Corporate stock repurchases and grants of stock to officers have exceeded new capital raised by the U.S. capital markets this decade. That means that the capital markets decapitalize the real economy.
If true, this implies that either the banking sector is broken, or that our economy had previously invested too much in the real economy. While my gut reaction is to say that the banking sector is broken, the overcapitalization theory has more to it than one might think.
The United States federal income tax system has strongly and systematically favored unearned income over earned income since not long after the tax reforms of 1986. For two decades profits from capital gains have been undertaxed and deferred, while tax losses from depreciation have been intentionally allowed before the economic reality justifies it.
Is it really any surprise that well counseled businesses have responded to these incentives?
In the U.S. economy, as a consequence of our tax laws, it makes economic sense to replace a job with a robot, even if the robot is actually slightly less cost effective. It makes sense from a tax perspective to retain earnings, rather than distributing them so that investors can put the funds to more productive uses in other entities, despite the fact that this makes it tempting for senior management to raid excess corporate cash. It makes sense from a tax perspective to reduce equity relative to debt. It makes sense from a tax perspective to compensate senior executives in a way that has a huge upside for the executive, but shifts all the downside risk to shareholders and creditors.
Banking and corporate governance probably are broken. But, the more frightening prospect is that the problems may run deeper. Perhaps the financial sector, while somewhat flawed, has fundamentally been doing what they system has been created to give it an incentive to do. If that is the case, then unwinding the mess and creating a new positive set of incentives may take more understanding and political will than our nation has at its disposal.

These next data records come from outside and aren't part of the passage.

First-principles data

tetragonal manganese distannide (MnSn2) (I4/mcm, no. 140) by rev-vdW-DF2 => V/N 19.7 Å³/atom [observed: volume = 20.13 Å³/atom (diffraction)]
cubic GaMo4S8 (F-43m, no. 216) by r2SCAN+D3 => V/N 17.7 Å³/atom [observed: volume = 17.77 Å³/atom (diffraction)]
dolerophanite (copper oxysulfate) by BEEF-vdW => Cu spin moment 0.53 μ_B [observed: ordered moment = 0.86 μB (monoclinic dolerophanite, for Cu, 1.5 K, neutron powder diffraction)]
orthorhombic Pd2Ga (Pnma, no. 62) by r2SCAN => V/N 14.6 Å³/atom [observed: volume = 14.54 Å³/atom (diffraction)]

A substitutional Ge dopant (GeSb) in gray antimony (Sb) (1 of 32 replaced) was studied in PBEsol, where its mean density of states in a window of roughly ±0.4 eV centred on E$_F$ equals 0.262 states/eV per atom. A Zr-on-Sr substitution (ZrSr) in SrGa$_2$H$_2$ (#164) (1 of 8 replaced) was studied in PBE, where its mean density of states in a window of roughly ±0.4 eV centred on E$_F$ equals 0.155 states/eV per atom. Within PBE, a Pt-on-Ir substitution (PtIr) (site 1 of 2) in HfTiIr$_2$Si$_4$ (#6) (1 of 8 replaced) is found to have a mean density of states in a window of roughly ±0.4 eV centred on E$_F$ of 0.487 states/eV per atom. A neutral Sb-site vacancy (VSb) in Nb$_3$Sb (#223) (32-site supercell) was studied in r2SCAN, where its mean density of states in a window of roughly ±0.4 eV centred on E$_F$ equals 0.881 states/eV per atom.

## B2GeMnV4 (I4/mcm)
PBE results
lattice constant a: 5.724 Å
lattice constant c: 10.88 Å

## SbScS2Te (Imm2)
PBE results
density: 3.690 g/cm³
mean distance to the nearest neighbour: 2.648 Å
lattice constant a: 8.474 Å
lattice constant b: 9.628 Å
lattice constant c: 7.909 Å
mean distance from the Sc site to its 4 nearest neighbours: 2.633 Å

## GeSi2 (P-3m1), (0001) biaxial strain, ε_∥ = +2%, ε_⊥ = 0
PBEsol results
mean distance to the nearest neighbour: 2.384 Å
shortest distance from Si to its first shell of neighbours: 2.363 Å
longest distance from Si to its first shell of neighbours: 2.425 Å

## 10H-silicon carbide (P3m1), +3.6% axial strain in the [1-100] direction
TPSS results
hole mass (harmonic mean over directions): 0.694 m_e
experimental value: unstrained SiC (6H, P63mc): hole mass 1 m_e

Calculated properties

* Hf2ZrNbN3 (11-20) in R3m, No. 160, film thickness 7.9 Å: HSE06 vacuum work function 3.29 eV
* TaWCN (11-20) in P-6m2, No. 187, film thickness 7.3 Å: PBEsol vacuum work function 4.60 eV
* VCo3 (0001) in R-3m, No. 166, film thickness 13.9 Å: r2SCAN+rVV10 (remark: doubtful) vacuum work function 5.11 eV
* Pd2Cu7 (0001) in P-31m, No. 162, film thickness 12.5 Å: PBEsol vacuum work function 4.90 eV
## 2H-WTe2, -0.75% uniaxial deformation along [11-20]
LDA results
calculated E_gap: 0.8 eV
observed: WTe2 (6-layer polytype, Pmn21): band gap = 0.03 eV (film, doped, 2 layers, 10 K, ARPES)

## NbSn2 (Fddd, No. 70), at a pressure of 2 GPa
GGA-PBEsol results
density of states within about 0.4 eV of the Fermi energy: 0.520 states/eV per atom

{"formula": "trigonal Zn4Mg4S7Se", "sg": "No. 156", "xc": "mBJ", "calculated band gap [eV]": 3.5}
{"formula": "monoclinic Al5CrTi6", "sg": "No. 10", "xc": "r2SCAN-L", "density of states within about 0.4 eV of the Fermi level [states/eV per atom]": 0.864}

Simulation summary

Within r²SCAN, Hf2RuAu3 (P4mm) is found to have a DOS at E_F with SOC of 0.20 per eV per atom.
SrTe8Zr4 (C2/m) was studied in r2SCAN+rVV10, where its DOS at E_F with SOC equals 0.43 per eV per atom.
Within r²SCAN, CuPt2Y2 (Immm) is found to have a DOS at E_F with SOC of 0.45 per eV per atom and a cohesion energy calculated with SO coupling of 5.48 eV/atom.
Within r²SCAN, AsAuO3 (C2/m) is found to have a DOS at E_F with SOC of 0.03 per eV per atom.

* trigonal B$_{4}$AsP$_{3}$ in P3m1, No. 156: HSE bulk modulus calculated with the HSE06 hybrid functional 167 GPa, shear modulus (HSE06) 165 GPa, E (HSE06) 372 GPa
Calculated properties

formula & symmetry & functional & E_f [eV atom⁻¹] \\
\hline
Sr-Au-In compound SrAuIn & Pnma & r2SCAN+rVV10 & -0.73 \\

According to MS2, ScAu5 [P4/mmm] has an electronic DOS in a window of about ±0.2 eV centered on the Fermi energy of 0.360 states/eV per atom.
According to DFT (r2SCAN), CuKS [Cmcm] has a CBM effective mass of 0.50 mₑ.
According to hybrid DFT (HSE06), Rh2Ti [Cmmm] ((001) in-plane biaxial strain of -0.5%) has a V/N of 14.0 Å^3/atom.
At the DFT (r2SCAN) level, HfMgZn [P4/nmm] shows an electronic DOS in a window of about ±0.2 eV centered on the Fermi energy of 0.513 states/eV per atom, an orientationally averaged unscreened plasma frequency of 4.702 eV, an in-plane Drude plasma frequency of 5.156 eV, a Drude ħω_p (c-axis component) of 3.626 eV, an orientation-averaged ρλ product of 13.63 10⁻¹⁶ Ω m² and a product of resistivity and electron mean free path in the ab plane of 11.73 10⁻¹⁶ Ω m².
Computed values

Compound; Symmetry; Functional; Remark; Enthalpy of mixing ΔH_mix from the R3 end members NaCa₂AgBr₆ and NaBa₂AgBr₆ [meV per atom]
NaBaCaAgBr6; R3; PET-OMat-S (machine-learned potential); doubtful: the cell and its end members may not have kept one structure; 4.409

First-principles data

EuZnGeS₄ [#70] | HSE06+D3 | lattice constant a 12.040 Å | unit cell dimension b 20.349 Å | c-axis lattice parameter 20.165 Å [experiment: a = 12.234, b = 20.398, c = 20.682 Å (296 K, diffraction, on the paper's own axes)]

First-principles data

SnGe7Si4 [P3m1] was studied in GFN1-xTB (tight binding), where its shear modulus (Hill average) equals 26.24 GPa, its Young's modulus (Hill average) equals 70.18 GPa, its elastic constant C11 equals 104.7 GPa, its elastic constant C12 equals 57.74 GPa, its elastic constant C13 equals 46.44 GPa and its elastic constant C33 equals 137.3 GPa.

Within rev-vdW-DF2, a neutral tellurium antisite on the antimony site in rhombohedral GeBiSbTe4 [R3m, no. 160] (28 atoms per supercell, pure elements as reference) is found to have a formation energy of 0.89 eV.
Calculated properties

* alpha-ThSi2-type lanthanum digermanide (I41/amd, no. 141): r2SCAN unscreened plasma energy of free electrons 4.24 eV, least unscreened plasma energy over polarisations 3.97 eV, lowest plasmon 13.32 eV, plasmonic quality −ε1/ε2 at 633 nm 0.19, sunlight absorbed by an opaque piece 40 %, daylight through a 10 nm film 26 %
* YRuAl4 (Pmma, no. 51): r2SCAN unscreened plasma energy of free electrons 3.81 eV, least unscreened plasma energy over polarisations 3.21 eV, lowest plasmon 16.04 eV, sunlight absorbed by an opaque piece 47 %, daylight through a 10 nm film 23 %, width of hyperbolic range 0.00 eV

{"formula": "hcp technetium", "sg": "P6₃/mmc, #194", "xc": "DFT-HSE06", "length of lattice vector a [Å]": 2.719, "c-axis length [Å]": 4.347, "observed": "a = 2.738, c = 4.394 Å (hP2, 298 K)"}
{"formula": "cubic BaB₆ (barium hexaboride)", "sg": "Pm3̄m, #221", "xc": "PBE+D3", "length of lattice vector a [Å]": 4.237, "observed": "a = 4.28 Å (CaB6 type, X-ray diffraction)"}
{"formula": "β-potassium sulfate", "xc": "MS2", "B0 [GPa]": 32}
{"formula": "BaSm2ZnO5", "sg": "Pnma", "xc": "BLYP", "ΔHf [eV/atom]": -2.9}
{"formula": "Ce3Al", "sg": "P63/mmc", "xc": "rVV10", "ΔHf [eV/atom]": -0.2, "observed": "formation enthalpy = -22 kcal/mol, or -0.239 eV/atom (298 K)"}
{"formula": "NdN", "sg": "Fm-3m", "xc": "DFT-PBEsol", "length of lattice vector a [Å]": 5.110, "observed": "a = 5.15 Å (NaCl type)"}
{"formula": "D-type erbium(III) sulfide", "xc": "DFT-HSE06", "remark": "4f levels left out", "calculated direct band gap [eV]": 2.31, "observed": "band gap = 2.58 eV (monoclinic, single crystal)"}
{"formula": "Y2Mo4O15", "sg": "P21/c", "xc": "HSEsol", "calculated electronic band gap [eV]": 4.9, "observed": "optical gap = 3.5 eV (roughly, from a Tauc plot for an indirect gap, at an unstated temperature, by diffuse reflectance, on a powder)"}
{"formula": "Co4Nb2O9", "sg": "P-3c1", "xc": "r2SCAN+rVV10", "calculated electronic band gap [eV]": 1.0}
{"formula": "rhombohedral Fe₃Y", "sg": "R3̄m, #166", "xc": "BLYP", "spin contribution to the Y magnetic moment [Bohr magnetons]": 0.29, "spin contribution to the Fe magnetic moment [Bohr magnetons]": 2.28, "observed": "ordered moment = 1.77 μB (polycrystal, for Fe, 2 K, mean over Fe sites)"}
{"formula": "orthorhombic tin monosulfide", "sg": "Pnma, #62", "xc": "r2SCANh", "V/N [Å³/atom]": 26, "observed": "volume = 24.54 Å³/atom (diffraction)"}
{"formula": "trigonal Zn₂CaP₂", "sg": "P3̄m1, #164", "xc": "revTPSS", "length of lattice vector a [Å]": 4.006, "c-axis length [Å]": 6.768, "observed": "a = 4.038, c = 6.836 Å (CaAl2Si2 type, X-ray diffraction)"}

OFR2 gives ZrAuZn$_{4}$ intermetallic (P6/mmm) a calculated energy band gap of 0.0 eV.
PBE+D3(BJ) gives MoTaSTe₃ (P3m1) a density of 8.307 g/cm³, a mean distance to the nearest neighbour of 2.643 Å, a lattice constant a of 3.471 Å, a lattice constant c of 13.25 Å and a mean distance from the Ta site to its 3 nearest neighbours of 2.470 Å.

Computed values

At the r2SCAN level, tetragonal Ca2RuInN (P4/mmm) shows a modulus of rigidity of 48.9 GPa, a Young's modulus of 123 GPa, a Poisson's ratio (μ) of 0.26, a mass per unit volume of 5.27 g/cc, a hydrostatic bulk modulus of 72.8 GPa and a universal anisotropic index of 3.3. At the r2SCAN level, intermetallic BaPd$_2$Al (Pmmn) shows a modulus of rigidity of 19.7 GPa, a Young's modulus of 52.9 GPa, a Poisson's ratio (μ) of 0.34, a mass per unit volume of 6.55 g/cc, a hydrostatic bulk modulus of 54.5 GPa and a universal anisotropic index of 1.0.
DFT-HSE06 gives Sc2MoO5 in P21/c a theoretical band-gap energy of 0.3 eV. In the lab, Cs3Sb2I9 (P-3m1) shows a band gap of 2.04 eV (2D layered, approximate). HSEsol predicts that layered cesium antimony iodide has a theoretical band-gap energy of 1.8 eV. r2SCAN+rVV10 predicts that Sc<sub>2</sub>TaS<sub>5</sub> in P-1 has a theoretical band-gap energy of 0.0 eV. DFT-HSE06 gives CaSc<sub>3</sub>O<sub>5</sub> in Cmcm a theoretical band-gap energy of 0.0 eV. DFT-HSE06 gives LiFeMoO<sub>4</sub>Cl in P2<sub>1</sub>/m a theoretical band-gap energy of 2.9 eV. DFT-HSE06 gives Zn9Be2Mn2As2Te10 in P42/nmc a theoretical band-gap energy of 1.6 eV. DFT-HSE06 predicts that TlCaCd<sub>4</sub>O(OH)<sub>6</sub>F<sub>5</sub> in Pm has a theoretical band-gap energy of 3.3 eV. In experiments on InI3 (R-3), the band gap is 2.01 eV (powder, diffuse reflectance). HSEsol predicts that indium(III) iodide (InI<sub>3</sub>) in R-3 has a theoretical band-gap energy of 2.6 eV. r2SCAN+rVV10 gives In<sub>4</sub>As<sub>2</sub>S<sub>3</sub> in Cc a theoretical band-gap energy of 1.1 eV. r2SCAN+rVV10 gives bismuth orthoborate (BiBO<sub>3</sub>) in P6<sub>3</sub>22 a theoretical band-gap energy of 3.1 eV. r2SCAN+rVV10 gives Ca3LaGaSb4 in P21/c (remark: without spin-orbit coupling) a theoretical band-gap energy of 0.0 eV. HSEsol predicts that K<sub>2</sub>ZnSb<sub>2</sub>Te<sub>5</sub> in P2<sub>1</sub>/m has a theoretical band-gap energy of 1.1 eV. r2SCAN+rVV10 gives Ti2SiN4 in P21/c a theoretical band-gap energy of 0.0 eV. Experimentally, Ta2PdSe6 (C2/m) has a band gap of 0 eV (a metal, no gap). DFT-HSE06 gives Ta<sub>2</sub>PdSe<sub>6</sub> in C2/m a theoretical band-gap energy of 0.0 eV. DFT-HSE06 predicts that CaLa2As2Te in P3m1 has a theoretical band-gap energy of 0.8 eV. r2SCAN+rVV10 gives Cu2Ge2Te3 in R3 a theoretical band-gap energy of 0.0 eV.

We ran HSE06 on the point defect $\mathrm{V_{O}}$ in zircon (ZrSiO$_{4}$) (charge -1, spin 1/2, about Cs symmetry, nucleus: Zr with 7 O at 2.21 to 2.37 Å, with the most spin) (remark: hardly checked against measurements for such a metal; much of the isotropic part may be the PAW potential's error; the isotropic part is numerically unsure by about 3 MHz; the orbital term is left out, and may be large; the isotropic part lacks core polarization) and found that its ⁹¹Zr isotropic hyperfine coupling constant is 137 MHz.
We ran HSE06 on the point defect $\mathrm{As_{i}}$ in diamond (C) (in the lowest-energy configuration along its migration path) (remark: the same calculation in r2SCAN missed its lab check) and found that its charge-state +1 relaxation volume, Fermi level pinned to the valence band edge is 21.0 Å3 and its relaxation volume in charge state +1 with the Fermi level at the conduction band minimum is 21.8 Å3.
{"formula": "aluminum tin bismuth telluride (Al4SnBi2Te)", "sg": "#121", "xc": "r2SCAN+rVV10", "volume [Å³ per atom]": 30.9}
Computed values

MnFe3B4 [Pm], -2% biaxial strain in the (001) plane
functional: DFT (r2SCAN)
total magnetic moment per atom: 0.92 μB/atom

MnNbGa2 [P21], on the lattice of MnNbSi2
functional: DFT (PBEsol)
total magnetic moment per atom: 0.36 μB/atom

TiMoCoAl [F-43m]
functional: DFT (r2SCAN)
total magnetic moment per atom: 0.95 μB/atom

VO2(B) [C2/m], +2% biaxial strain in the (100) plane, other dimensions held
functional: DFT (PBE)
total magnetic moment per atom: 0.33 μB/atom

BaMnSb2 [I4/mmm], +0.75% uniaxial strain along [110]
functional: AM05
total magnetic moment per atom: 0.00 μB/atom

AgCrO2 [R-3m], on the lattice of NaCrO2
functional: DFT (PBEsol)
total magnetic moment per atom: 0.75 μB/atom

Mn2Sb2Te5 [P-3m1], +3% shear strain between [1-100] and [0001]
functional: DFT (LDA)
total magnetic moment per atom: 1.09 μB/atom

Fe3Ge [Pm-3m]
functional: DFT (r2SCAN)
total magnetic moment per atom: 1.90 μB/atom
experiment: saturation moment per atom = 1.65 μB (cubic L1_2 (ε1), 0 K)

Mn2VPb2O8 [P2_1/m]
functional: PBE+U
total magnetic moment per atom: 0.54 μB/atom

MnCuZnAl [P4mm], +1.12% shear strain between [100] and [001]
functional: DFT (PBE)
total magnetic moment per atom: 0.60 μB/atom

ordered Fe3Sn0.5Si1.5Pb [P3m1], on the lattice of Fe6SnGe2Si3
functional: r²SCAN+rVV10
total magnetic moment per atom: 0.87 μB/atom

CoNi3O4 [Cmmm], +2% uniaxial strain along [001]
functional: DFT (PBE)
total magnetic moment per atom: 1.07 μB/atom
Calculated properties

La8Ge5Sb (I-4) | r2SCAN | ⟨q_Bader⟩(La) 1.39 e | ⟨q_Bader⟩(Ge) -1.88 e | ⟨q_Bader⟩(Sb) -1.69 e
rock-salt YSb (Fm-3m) | r2SCAN+rVV10 | ⟨q_Bader⟩(Y) 1.74 e | ⟨q_Bader⟩(Sb) -1.74 e
V4Mo2Ru3 (P-3m1) | r2SCAN | ⟨q_Bader⟩(V) 0.93 e | ⟨q_Bader⟩(Mo) -0.15 e | ⟨q_Bader⟩(Ru) -1.13 e
Mg3Pt12Si (P4/mmm) | r2SCAN | ⟨q_Bader⟩(Mg) 1.66 e | ⟨q_Bader⟩(Pt) -0.50 e | ⟨q_Bader⟩(Si) 1.01 e
Na5IO4Cl2 (Amm2) | r2SCAN | ⟨q_Bader⟩(Na) 0.88 e | ⟨q_Bader⟩(I) 2.54 e | ⟨q_Bader⟩(Cl) -0.88 e | ⟨q_Bader⟩(O) -1.29 e
Ir4Si5 (P2_1/m) | r2SCAN | ⟨q_Bader⟩(Ir) -1.67 e | ⟨q_Bader⟩(Si) 1.33 e
La2ScMg (P4mm) | r2SCAN | ⟨q_Bader⟩(La) 0.19 e | ⟨q_Bader⟩(Sc) 0.34 e | ⟨q_Bader⟩(Mg) -0.72 e
SrFeAl11 (C2/m) | r2SCAN | ⟨q_Bader⟩(Sr) 1.25 e | ⟨q_Bader⟩(Fe) -1.81 e | ⟨q_Bader⟩(Al) 0.05 e
SrAlGe3 (I4mm) | r2SCAN | ⟨q_Bader⟩(Sr) 1.42 e | ⟨q_Bader⟩(Al) 1.44 e | ⟨q_Bader⟩(Ge) -0.95 e
La3TaN4 (Pmn2_1) | r2SCAN | ⟨q_Bader⟩(La) 1.56 e | ⟨q_Bader⟩(Ta) 2.35 e | ⟨q_Bader⟩(N) -1.76 e
Sr2LaIn (P4mm) | r2SCAN | ⟨q_Bader⟩(Sr) 0.81 e | ⟨q_Bader⟩(La) 0.15 e | ⟨q_Bader⟩(In) -1.77 e
ZnFeTi(PO4)3 (R3c) | r2SCAN+U | ⟨q_Bader⟩(Zn) 1.48 e | ⟨q_Bader⟩(Fe) 2.07 e | ⟨q_Bader⟩(Ti) 2.48 e | ⟨q_Bader⟩(P) 3.90 e | ⟨q_Bader⟩(O) -1.48 e
Pr2MgGe2 (P4/mbm) | r2SCAN | ⟨q_Bader⟩(Pr) 1.30 e | ⟨q_Bader⟩(Mg) 0.88 e | ⟨q_Bader⟩(Ge) -1.74 e
Sc4TeSe2 (Cmcm) | r2SCAN | ⟨q_Bader⟩(Sc) 1.30 e | ⟨q_Bader⟩(Te) -1.72 e | ⟨q_Bader⟩(Se) -1.74 e
K2CdBe2S4 (C2/m) | r2SCAN | ⟨q_Bader⟩(K) 0.82 e | ⟨q_Bader⟩(Cd) 0.99 e | ⟨q_Bader⟩(Be) 1.68 e | ⟨q_Bader⟩(S) -1.50 e
ordered Zr0.5Ti2.5N2 (C2/m) | r2SCAN | ⟨q_Bader⟩(Zr) 1.94 e | ⟨q_Bader⟩(Ti) 1.17 e | ⟨q_Bader⟩(N) -1.95 e
Cr2Zn9Ga3 (P-3m1) | r2SCAN | ⟨q_Bader⟩(Cr) 0.50 e | ⟨q_Bader⟩(Zn) -0.05 e | ⟨q_Bader⟩(Ga) -0.18 e
PdRuO4 (P21/c) | r2SCAN | ⟨q_Bader⟩(Pd) 1.54 e | ⟨q_Bader⟩(Ru) 1.97 e | ⟨q_Bader⟩(O) -0.88 e
BaSr6Ca5 (Immm) | r2SCAN | ⟨q_Bader⟩(Ba) 0.48 e | ⟨q_Bader⟩(Sr) 0.67 e | ⟨q_Bader⟩(Ca) -0.90 e
BaLa2S4 (Cmcm) | r2SCAN+rVV10 | ⟨q_Bader⟩(Ba) 1.50 e | ⟨q_Bader⟩(La) 1.92 e | ⟨q_Bader⟩(S) -1.34 e
Ca6In5Al (Cmmm) | r2SCAN | ⟨q_Bader⟩(Ca) 1.30 e | ⟨q_Bader⟩(In) -1.31 e | ⟨q_Bader⟩(Al) -1.27 e
Ca2MnVO6 (P-1) | r2SCAN+U | ⟨q_Bader⟩(Ca) 1.61 e | ⟨q_Bader⟩(Mn) 1.85 e | ⟨q_Bader⟩(V) 2.38 e | ⟨q_Bader⟩(O) -1.24 e
Sr2Ag4In3Al (P-4m2) | r2SCAN | ⟨q_Bader⟩(Sr) 1.40 e | ⟨q_Bader⟩(Ag) -0.81 e | ⟨q_Bader⟩(In) -0.06 e | ⟨q_Bader⟩(Al) 0.61 e
AgGeIrO6 (C2/c) | r2SCAN | ⟨q_Bader⟩(Ag) 1.15 e | ⟨q_Bader⟩(Ge) 2.51 e | ⟨q_Bader⟩(Ir) 2.26 e | ⟨q_Bader⟩(O) -0.99 e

We ran ωB97M-V/SMD//B3LYP-D4 with no outer waters on aqueous [MoO2(H3SiO4)2(H2O)2] (distorted octahedral, singlet, ligand bound by 2 O, protonated at O ×6; ligand, in any protonation state: silicate) and found that its partial charge on Mo from IAO population analysis is 1.89 e, its IAO ligand charge q(H3SiO4), mean per ligand is -0.40 e, its mean IAO partial charge per oxo oxygen is -0.59 e, its mean IAO partial charge on the H₂O ligands is 0.05 e and its most positive IAO partial charge among the hydrogen atoms is 0.433 e.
Computed values

compound & space group & method & volume per atom [A^3/atom] \\
\hline
MgPd3Au2 & Cmmm & r2SCAN & 16.0 \\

Computed values

PaHS₂ (space group R3m) by r²SCAN+SOC -> spin splitting of the valence band 4 meV, spin-splitting energy ΔE (CB) 120 meV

## Sb2Te3 (R-3m), +3% uniaxial strain along [11-20]
PBE+D3(BJ) results
c-axis length: 29.46 Å
ρ: 6.552 g/cm3
nearest-neighbor distance averaged over all atoms: 3.033 Å
shortest Te–neighbor distance in the first coordination shell: 3.003 Å
maximum distance from Te to its first-shell neighbors: 3.164 Å
mean transverse strain ε_trans: -0.995 %
experiment: unstrained Sb2Te3 (R-3m): density 6.488 g/cm³; unstrained Sb2Te3 (rhombohedral tetradymite, R-3m): a = 4.256, c = 30.363 Å (300 K, hexagonal setting, powder XRD)

## monoclinic Mg2CdZnO4 (Pm), strained +2.25% in shear between [001] and [010]
AM05 results
electron effective mass: 0.22 m0

## MgAl (P2/m)
DFT (PBEsol) results
shortest Mg–neighbor distance in the first coordination shell: 2.912 Å
maximum distance from Mg to its first-shell neighbors: 3.516 Å

## B-Ta2O5 (C2/c), strained +2.25% in shear between [001] and [010]
PET-OMat-S+D3(BJ) (machine-learned potential) results
strain-induced change in total energy: 2.655 meV per atom
shear stress τ: 3.086 GPa

## δ-GaSe (P63mc)
vdW-DF-C09 results
formation enthalpy: -0.59 eV/atom
experiment: GaSe (phase not stated): formation enthalpy -38 kcal/mol, or -0.824 eV/atom (298 K)

## cubic Ir3Al (Pm-3m)
DFT (r2SCAN) results
formation enthalpy: -0.37 eV/atom

## YScAlN3 (Imm2)
SevenNet-0 (machine-learned potential) results
lowest ω_opt(Γ) (< 0 if imaginary): -212.7 cm⁻¹

## monoclinic MnFe2Ni3 (P2/m), under biaxial strain of +3% in the (001) plane, other dimensions fixed
DFT (PBE) results
net magnetic moment μ: 1.80 μ_B/atom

The finance industry is made up of a lot of very competent people with extreme tunnel vision. Lots of people know a great deal about their piece of the elephant, but very few people understand the organism as a whole very well. Many of the most affluent people on Wall Street have only a dim understanding of what role they play in making our economy productive. They trust the system. They follow the incentives that they have from their vantage point. They learn to tell enough of a myth about their value to society to provide a fig leaf for the spouses, children and the people they encounter at cocktail parties. But, only a very small percentage of individuals within the finance industry have more than a vague sense of how their efforts indirectly contribute to economic activity.
Most finance industry participants are like members of a symphony orchestra recording a harmony part, alone in a soundproofed room with a view of the conductor but no ability to hear what anyone else is playing. Not many are conductors. How can there be in an economy dominated by few than a thousand companies, not all of which engage in major financial transactions in any given year?
This suggests that the notion that financial companies are simply following the incentives created by the system itself, and that the system is telling them to decapitalize the real economy, is quite plausible.